The House and Senate are supposed to pass a budget to fund operations of the federal government, but they haven’t done so in years. They’ve passed a series of continuing resolutions, which essentially renew the previous spending plan for government departments. Today is the last day of the federal government’s fiscal year, the day the previous budget plans expire. You’d think Congress would take care of that, right? In fairness, most members of Congress want to pass new spending legislation, but they’re being stymied by extremist Republican/Tea Party members who are still fighting the fight over the Affordable Care Act. Obamacare.
The president’s signature piece of legislation overhauling the way we provide and pay for health care insurance in this country was approved by Congress after a terrific fight; the law has since been found by the Supreme Court of the United States to be constitutional.

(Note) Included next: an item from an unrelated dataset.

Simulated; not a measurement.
{"formula": "MgCd(AsO4)F", "space_group": "C2/c", "property": "refractive index and optical absorption", "method": {"name": "r²SCAN by independent particles, moved to HSE06's gap, without excitons, local fields, phonons or spin–orbit coupling", "program": "dft", "known_error": "In our tests on 54 crystals with direct gaps over 1.2 eV, it missed the refractive index measured below the gap by 3% on average, while Abbe numbers were about a quarter too high, and absorption near the edge was often only half the measured."}, "notes": ["The remaining notes are on the crystal's structure and ground state.", "The gap in r²SCAN is typically 20 to 30% too narrow, by our tests."], "values": {"refractive_index_at_long_wavelengths": 1.75, "electronic_permittivity": 3.07, "refractive_index_at_589_nm": 1.78, "refractive_index_at_589_nm_by_polarisation": {"perpendicular to the bc plane": 1.76, "along c": 1.77, "along b": 1.79}, "birefringence_at_long_wavelengths": 0.029, "birefringence_at_589_nm": 0.03, "abbe_number": 46, "onset_of_direct_absorption_at_1_per_μm_eV": 5.06, "onset_above_band_gap_eV": 0.62, "onset_of_direct_absorption_at_10_per_μm_eV": 5.56, "direct_absorption_at_589_nm_per_μm": 0, "efficiency_of_an_ideal_solar_cell_0.5_μm_thick_by_direct_absorption_percent": 0.0}, "structure": {"cell": {"a": 6.608, "b": 8.859, "c": 7.118, "beta": 113.64}, "sites": [["Mg", "4a", 0, 0, 0], ["Cd", "4e", 0, 0.3354, 0.25], ["As", "4e", 0, 0.6786, 0.25], ["O", "8f", 0.1197, 0.2133, 0.6261], ["O", "8f", 0.1777, 0.4399, 0.9243], ["F", "4e", 0, 0.0834, 0.25]], "relaxed_in": "r²SCAN", "starting_structure": "a calculated one from the Open Quantum Materials Database"}, "ground_state": {"method": "r²SCAN", "program": "dft", "energy_above_hull_meV_per_atom": 0, "magnetic_order": "none"}, "notes_on_the_results": {"notes": ["Every transition is moved up by 1.12 eV, which makes the least direct gap 4.44 eV, as in HSE06. That is also its band gap.", "The transition across r²SCAN's least direct gap, at Γ, is forbidden or nearly so: its Kane energy 2|p|²/m is under 0.01 eV. The first transition at that point whose mean Kane energy is 1 eV or more lies 0.67 eV higher.", "Direct absorption that is under 1 per μm, but can still matter in a thick piece, begins at the least direct gap of 4.44 eV.", "Some polarisation reaches 1 per μm at 4.98 eV, and at 5.13 eV all of them do, a spread of 0.15 eV. The first polarisation lies along b and the last perpendicular to the bc plane, 90° apart.", "Up to 11 eV, the mean ε₂, smoothed by 0.1 eV, has a peak of 2.3 at 9.0 eV.", "The onsets share the error of HSE06's gap. In our tests on crystals other than halides to which it gave 4 to 6 eV, HSE06 missed 14 measured band gaps by 0.4 eV on average, nearly always too narrow, and 28 edges of absorption by as much, either way."]}, "run_times": {"this_property": ["HSE06 single point with band energies (16 atoms, 30 k-points, bands at 6 k-points): 23 s on 16 vCPUs (Intel Xeon).", "r²SCAN single point with independent-particle optics (16 atoms, 100 k-points, 120 bands, k·p interpolation between the k-points): 37 s on 4 vCPUs (AMD EPYC).", "r²SCAN single point with independent-particle optics (16 atoms, 100 k-points, 1 k-point for the optics, 25 empty bands): 13 s on 4 vCPUs (AMD EPYC).", "Together these used 9.5 vCPU-minutes."]}}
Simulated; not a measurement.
{"formula": "Mo2TeS3", "space_group": "P3m1", "property": "Bader charges", "method": {"name": "r²SCAN+rVV10, with Bader's analysis of the density", "program": "our DFT code", "known_error": "In our tests on over 100 crystals, our DFT code's and VASP's mean charges of an element differed by 0.01 e in the median, and by about 0.3 e at most, in perchlorates, where our DFT code's match a calculation with all the electrons."}, "notes": ["Sites are numbered by element in the order of the structure's list, and are given only where an element's atoms differ by 0.05 e or more.", "A Bader charge is not an oxidation state: in a salt it's usually smaller, and in an alloy it also counts how the atoms share the space.", "Our own script averages the atoms' charges, and gives any maximum of the density on a bond between two like atoms of a non-metal or metalloid to those atoms.", "The values leave out spin–orbit coupling."], "caution": "The crystal's structure or ground state is in some doubt; see the notes after the results.", "values": {"mean_charges_e": {"Mo": 1.15, "Te": -0.25, "S": -0.68}, "charges_of_unlike_sites_e": {"Mo1": 1.34, "Mo2": 0.97, "S1": -0.69, "S2": -0.65, "S3": -0.71}, "mean_basin_volumes_Å3": {"Mo": 13.3, "Te": 26.5, "S": 21.7}}, "structure": {"cell": {"a": 3.259, "c": 12.854}, "sites": [["Mo", "1a", 0, 0, 0], ["Mo", "1b", "1/3", "2/3", 0.4737], ["Te", "1a", 0, 0, 0.624], ["S", "1a", 0, 0, 0.3572], ["S", "1b", "1/3", "2/3", 0.1192], ["S", "1b", "1/3", "2/3", 0.8811]], "relaxed_in": "r²SCAN+rVV10", "starting_structure": "a calculated one from the Materials Project"}, "ground_state": {"method": "r²SCAN+rVV10", "program": "our DFT code", "energy_above_hull_meV_per_atom": 55, "magnetic_order": "none"}, "notes_on_the_results": {"notes": ["The remaining notes are on the crystal's structure and ground state.", "Learned potentials relaxed some other structures of this formula and put them higher, and DFT didn't calculate them, so one may still be lower.", "In r²SCAN+rVV10, a gap as narrow as this crystal's is often half the real one, or less."]}, "run_times": {"this_property": ["Our DFT code, r²SCAN+rVV10 single point with Bader charges (6 atoms, 432 k-points): 14 s on 4 vCPUs (AMD EPYC)."]}}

Like a lot of laws, this one doesn’t enjoy the full support of everyone in the country, but it did win support of a majority in Congress and on the Supreme Court, and that’s what it needs to become the law of the land. It’s a big victory for President Obama, maybe his biggest.
So, why…why, why why, in the wide wide world of sports, do the extremist Republicans think they can convince the president to just give it up? Because that’s’ what they’re doing right now.

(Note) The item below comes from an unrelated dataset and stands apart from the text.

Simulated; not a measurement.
{"formula": "CaB4O6F2", "space_group": "P-1", "property": "large polarons", "method": {"name": "r²SCAN, by Fröhlich's model and Feynman's solution of it, from the band masses, the Born charges and the vibrations at Γ", "program": "dft", "known_error": "In our tests on six simple semiconductors and halides, the electrons' coupling lay within 20% of the value that follows from measurements in five (listed by Devreese, arXiv:cond-mat/0004497) and was half of it in CuCl (whose measured phonon we took from memory), and holes, edges of d or f bands and compounds of Pb, Bi or Po weren't tested."}, "notes": ["Masses are in electron masses, at the polar phonons' energy from each band edge, and α is the Fröhlich coupling. The model leaves out short-range forces, which can trap a carrier whatever its α.", "Here k is in the reciprocal vectors of the cell that is given.", "The remaining notes are on the crystal's structure and ground state.", "The gap in r²SCAN is typically 20 to 30% too narrow, by our tests."], "caution": "Some of these results are doubtful; see the notes after them.", "structure": {"cell": {"a": 6.465, "b": 6.485, "c": 8.766, "alpha": 98.56, "beta": 98.55, "gamma": 119.53}, "sites": [["Ca", "2i", 0.1298, 0.3847, 0.2566], ["B", "2i", 0.0101, 0.2506, 0.8174], ["B", "2i", 0.2738, 0.1205, 0.7223], ["B", "2i", 0.3367, 0.5108, 0.693], ["B", "2i", 0.4488, 0.0407, 0.2638], ["O", "2i", 0.0532, 0.0578, 0.7538], ["O", "2i", 0.1633, 0.4803, 0.7841], ["O", "2i", 0.2439, 0.8158, 0.2371], ["O", "2i", 0.3231, 0.9363, 0.7118], ["O", "2i", 0.4278, 0.3442, 0.7022], ["O", "2i", 0.4425, 0.2471, 0.266], ["F", "2i", 0.0607, 0.2832, 0.9904], ["F", "2i", 0.2138, 0.4548, 0.5237]], "relaxed_in": "r²SCAN", "starting_structure": "a calculated one from the Open Quantum Materials Database"}, "values": {"electron_frohlich_coupling": 3.0, "electron_polaron_binding_meV": 230, "electron_polaron_mass_m_e": 1.2, "hole_frohlich_coupling": 16.2, "hole_polaron_binding_meV": null, "hole_polaron_mass_m_e": null, "mean_longitudinal_polar_phonon_meV": 74}, "ground_state": {"method": "r²SCAN", "program": "dft", "energy_above_hull_meV_per_atom": 1, "magnetic_order": "none"}, "notes_on_the_results": {"notes": ["ε∞ is 2.24 and ε₀ is 5.12, and 1/ε∞ − 1/ε₀, as a mean over directions, is 0.248. The longitudinal polar modes that screen most lie between 27 and 185 meV. One mean stands for them only roughly.", "Electrons, at Γ: the conductivity mass is 0.66, and α uses ⟨√m⟩² = 0.66. Summed over the polar modes, α is 3.00, and with a mean phonon of 74 meV the length √(ħ/2mω) is 8.8 Å. The polaron is bound by 230 meV, and its mass is 1.2.", "Holes, at a point near k = (0.22, 0.23, −0.64): the conductivity mass is 11, and α uses ⟨√m⟩² = 20. Summed over the polar modes, α is 16.22, and with a mean phonon of 74 meV the length √(ħ/2mω) is 1.6 Å. The polaron is bound by 2280 meV, and its mass is 73000. With the band's anisotropy, the coupling is taken to add to the polaron's mass as α = 24.30 would in a round band. By direction and band, the masses run from about 4.6 to 130 or more, so one mass stands for them only roughly. The polaron's binding and mass count as no value, since so strongly coupled a carrier may well trap itself and hop, which a large polaron's model doesn't describe."]}, "run_times": {"this_property": ["r²SCAN DFPT Γ-point phonons, permittivity and Born charges with their ground state (26 atoms, 48 k-points, further k-points of its own for the field's response): 71 s on 16 vCPUs (AMD EPYC).", "r²SCAN single point with band energies, 3 runs (26 atoms, 48 k-points): from 7 s (bands at 1 k-point) to 24 s (bands at 393 k-points) on 16 vCPUs (AMD EPYC), summing to 46 s.", "Together these used 31 vCPU-minutes."]}}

It is Congress’ responsibility to pass the spending legislation, no one else can do it for them; but the extremist Republicans in the House (to this point) will only pass a spending plan that specifically cuts out funding for the new health care insurance law. Surprise, surprise: the Democrats in the Senate refuse to accept that, and they pass legislation that funds Obamacare and send it back to the House. Stalemate.
So the extremist Republicans offer a compromise, promising to pass a bill to fund the government if the president and the Senate will agree to delay implementation of the ACA. And I ask, again: why the hell would they agree to that?
I get it, extremist conservatives don’t like the new law. Why they’re so vehemently opposed to it is not the point right now; the point, I believe, is that it’s insane for them to think that threatening to hold their breathes until they turn collectively blue is a viable strategy to either force or persuade their political opponents to hand over the marbles they won fair and square.
In a negotiation, in an attempt to come to a compromise solution, one side offers the other something it wants in return for a concession, and they trade offers back and forth until they (hopefully) come to an agreement. Here, the extremist Republicans aren’t offering the other side something it wants in an effort to come to an agreement…in fact, the thing the other side wants in this case—a new spending plan—is something the Congress is bound by law to provide, no negotiation required. Instead, the extremist Republicans are threatening to take action (or more accurately for this case, inaction) that will hurt EVERYBODY if they don’t get their way.
I ran across a very interesting short blog post by James Fallows at The Atlantic this morning, in which he distills important points that I think we should all keep in mind as we consider the on-going dysfunction in our government and our politics in the last generation or so: the only fight that really matters today is the one within the Republican Party, and that we are cruelly disserved by any alleged “journalism“ that doesn’t see that and report it plainly.
…the fight that matters is within the Republican party, and that fight is over whether compromise itself is legitimate.** Outsiders to this struggle — the president and his administration, Democratic legislators as a group, voters or “opinion leaders” outside the generally safe districts that elected the new House majority — have essentially no leverage over the outcome. I can’t recall any situation like this in my own experience, and the only even-approximate historic parallel (with obvious differences) is the inability of Northern/free-state opinion to affect the debate within the slave-state South from the 1840s onward. Nor is there a conceivable “compromise” the Democrats could offer that would placate the other side.
(snip)
This isn’t “gridlock.” It is a ferocious struggle within one party, between its traditionalists and its radical factions, with results that unfortunately can harm all the rest of us — and, should there be a debt default, could harm the rest of the world too.
Check out his post for links to some of the journalists Fallows believes are reporting the real heart of the problem…I plan to do that tomorrow if the furlough begins and I find myself with extra time on my hands.